▸ EXERCISE REQUIREMENTS
Keep every line in which "group" occurs and drop the rest of the data.

[RECORDS SHOWN]

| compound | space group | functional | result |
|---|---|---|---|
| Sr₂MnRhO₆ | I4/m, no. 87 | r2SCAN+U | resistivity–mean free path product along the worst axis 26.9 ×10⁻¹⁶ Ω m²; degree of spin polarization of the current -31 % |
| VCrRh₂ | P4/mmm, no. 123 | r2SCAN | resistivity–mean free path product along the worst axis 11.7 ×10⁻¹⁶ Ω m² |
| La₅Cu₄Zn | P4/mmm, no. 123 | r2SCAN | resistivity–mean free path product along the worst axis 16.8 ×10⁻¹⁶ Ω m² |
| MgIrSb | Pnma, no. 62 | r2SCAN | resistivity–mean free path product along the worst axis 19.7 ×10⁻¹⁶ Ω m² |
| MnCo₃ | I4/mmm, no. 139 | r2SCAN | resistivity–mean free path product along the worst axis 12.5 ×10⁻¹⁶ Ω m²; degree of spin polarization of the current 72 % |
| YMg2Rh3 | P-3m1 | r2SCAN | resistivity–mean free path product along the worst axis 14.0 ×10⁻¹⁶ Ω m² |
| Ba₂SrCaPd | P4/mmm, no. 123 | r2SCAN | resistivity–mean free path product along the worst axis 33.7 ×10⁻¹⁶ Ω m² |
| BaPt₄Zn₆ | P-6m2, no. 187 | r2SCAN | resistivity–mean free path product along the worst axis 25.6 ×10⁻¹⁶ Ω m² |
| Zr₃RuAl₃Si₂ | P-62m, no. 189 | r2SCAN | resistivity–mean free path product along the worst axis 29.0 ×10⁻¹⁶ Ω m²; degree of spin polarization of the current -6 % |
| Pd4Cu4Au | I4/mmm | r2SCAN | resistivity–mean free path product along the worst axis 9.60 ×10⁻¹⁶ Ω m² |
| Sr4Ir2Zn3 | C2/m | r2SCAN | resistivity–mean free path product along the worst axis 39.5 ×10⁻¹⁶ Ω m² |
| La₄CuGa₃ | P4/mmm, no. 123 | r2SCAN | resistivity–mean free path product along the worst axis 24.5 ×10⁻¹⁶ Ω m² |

[/RECORDS SHOWN]
[RECORDS SHOWN]

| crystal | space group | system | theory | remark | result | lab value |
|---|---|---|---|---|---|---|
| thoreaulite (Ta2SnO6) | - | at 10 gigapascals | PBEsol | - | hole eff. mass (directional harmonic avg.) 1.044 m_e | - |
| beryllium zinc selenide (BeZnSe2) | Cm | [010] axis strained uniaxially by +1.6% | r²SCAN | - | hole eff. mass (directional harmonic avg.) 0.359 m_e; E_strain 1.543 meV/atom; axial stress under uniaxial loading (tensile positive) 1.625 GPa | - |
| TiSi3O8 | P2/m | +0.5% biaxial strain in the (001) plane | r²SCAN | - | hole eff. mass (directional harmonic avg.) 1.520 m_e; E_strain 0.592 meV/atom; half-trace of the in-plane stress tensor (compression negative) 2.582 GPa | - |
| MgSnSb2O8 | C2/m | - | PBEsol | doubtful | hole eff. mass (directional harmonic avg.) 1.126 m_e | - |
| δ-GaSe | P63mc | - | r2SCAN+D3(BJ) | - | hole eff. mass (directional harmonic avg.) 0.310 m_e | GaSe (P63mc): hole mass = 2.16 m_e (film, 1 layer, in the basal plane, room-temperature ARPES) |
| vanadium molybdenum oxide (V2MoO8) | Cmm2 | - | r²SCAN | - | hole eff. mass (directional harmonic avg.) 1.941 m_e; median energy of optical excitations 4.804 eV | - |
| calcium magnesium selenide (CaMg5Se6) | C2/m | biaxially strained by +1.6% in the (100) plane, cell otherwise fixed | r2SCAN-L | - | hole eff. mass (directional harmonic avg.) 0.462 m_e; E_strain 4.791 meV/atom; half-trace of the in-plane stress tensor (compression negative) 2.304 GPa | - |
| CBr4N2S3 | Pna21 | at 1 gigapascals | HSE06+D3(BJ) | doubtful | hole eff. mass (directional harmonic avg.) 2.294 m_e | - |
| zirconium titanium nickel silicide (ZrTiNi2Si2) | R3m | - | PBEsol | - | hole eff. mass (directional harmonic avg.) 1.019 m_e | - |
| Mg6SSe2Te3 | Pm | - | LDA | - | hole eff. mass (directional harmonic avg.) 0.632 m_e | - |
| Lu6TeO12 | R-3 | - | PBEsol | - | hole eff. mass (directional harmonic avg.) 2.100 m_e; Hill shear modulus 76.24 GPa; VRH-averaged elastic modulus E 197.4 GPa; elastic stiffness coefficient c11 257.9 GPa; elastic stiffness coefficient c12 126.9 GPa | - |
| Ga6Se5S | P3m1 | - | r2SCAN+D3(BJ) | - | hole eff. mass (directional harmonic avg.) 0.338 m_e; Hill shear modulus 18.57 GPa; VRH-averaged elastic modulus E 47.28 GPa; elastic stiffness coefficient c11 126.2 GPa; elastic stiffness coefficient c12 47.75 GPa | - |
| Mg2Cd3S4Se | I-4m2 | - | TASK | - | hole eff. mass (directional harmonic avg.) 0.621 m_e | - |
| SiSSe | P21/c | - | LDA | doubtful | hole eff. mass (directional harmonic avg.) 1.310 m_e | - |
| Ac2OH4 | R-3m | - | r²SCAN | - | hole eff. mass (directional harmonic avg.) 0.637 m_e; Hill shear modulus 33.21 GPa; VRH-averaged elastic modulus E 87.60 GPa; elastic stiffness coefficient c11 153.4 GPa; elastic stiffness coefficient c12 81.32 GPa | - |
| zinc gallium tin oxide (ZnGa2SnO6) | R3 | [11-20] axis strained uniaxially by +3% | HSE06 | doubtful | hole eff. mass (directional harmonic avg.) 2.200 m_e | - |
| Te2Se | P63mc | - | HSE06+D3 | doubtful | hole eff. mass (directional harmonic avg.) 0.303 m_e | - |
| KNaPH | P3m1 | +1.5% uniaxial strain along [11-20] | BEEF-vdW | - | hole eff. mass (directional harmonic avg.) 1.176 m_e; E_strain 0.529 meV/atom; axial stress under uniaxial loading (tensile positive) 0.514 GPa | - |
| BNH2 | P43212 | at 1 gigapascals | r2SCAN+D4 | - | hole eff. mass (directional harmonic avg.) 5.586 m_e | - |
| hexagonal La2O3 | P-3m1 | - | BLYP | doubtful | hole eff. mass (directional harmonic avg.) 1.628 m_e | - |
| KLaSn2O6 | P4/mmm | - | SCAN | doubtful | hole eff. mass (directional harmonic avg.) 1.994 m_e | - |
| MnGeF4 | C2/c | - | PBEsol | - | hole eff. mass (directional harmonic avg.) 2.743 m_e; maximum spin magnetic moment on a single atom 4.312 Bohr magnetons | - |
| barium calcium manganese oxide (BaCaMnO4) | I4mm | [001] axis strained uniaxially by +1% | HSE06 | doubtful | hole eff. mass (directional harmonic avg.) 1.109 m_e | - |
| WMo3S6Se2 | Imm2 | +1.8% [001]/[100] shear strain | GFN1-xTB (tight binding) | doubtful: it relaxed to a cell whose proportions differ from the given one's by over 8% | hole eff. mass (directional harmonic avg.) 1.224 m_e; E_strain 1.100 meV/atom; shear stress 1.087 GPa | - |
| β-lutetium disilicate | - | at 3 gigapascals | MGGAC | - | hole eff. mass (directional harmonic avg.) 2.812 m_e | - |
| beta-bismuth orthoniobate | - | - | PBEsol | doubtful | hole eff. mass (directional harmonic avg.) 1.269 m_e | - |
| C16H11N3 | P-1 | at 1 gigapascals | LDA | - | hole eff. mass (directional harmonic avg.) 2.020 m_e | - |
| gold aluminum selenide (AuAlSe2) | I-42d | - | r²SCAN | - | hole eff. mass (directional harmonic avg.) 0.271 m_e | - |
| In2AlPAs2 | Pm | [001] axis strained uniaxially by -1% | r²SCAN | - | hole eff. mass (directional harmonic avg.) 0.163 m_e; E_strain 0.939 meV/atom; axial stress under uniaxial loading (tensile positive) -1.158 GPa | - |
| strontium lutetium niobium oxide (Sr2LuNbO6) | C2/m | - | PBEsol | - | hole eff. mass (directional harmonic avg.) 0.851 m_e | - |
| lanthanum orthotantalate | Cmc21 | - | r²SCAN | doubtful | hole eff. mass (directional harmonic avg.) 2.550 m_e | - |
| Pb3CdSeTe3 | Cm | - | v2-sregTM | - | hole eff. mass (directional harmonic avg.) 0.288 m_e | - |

[/RECORDS SHOWN]

▸ RESULT
| compound | space group | functional | result |
| crystal | space group | system | theory | remark | result | lab value |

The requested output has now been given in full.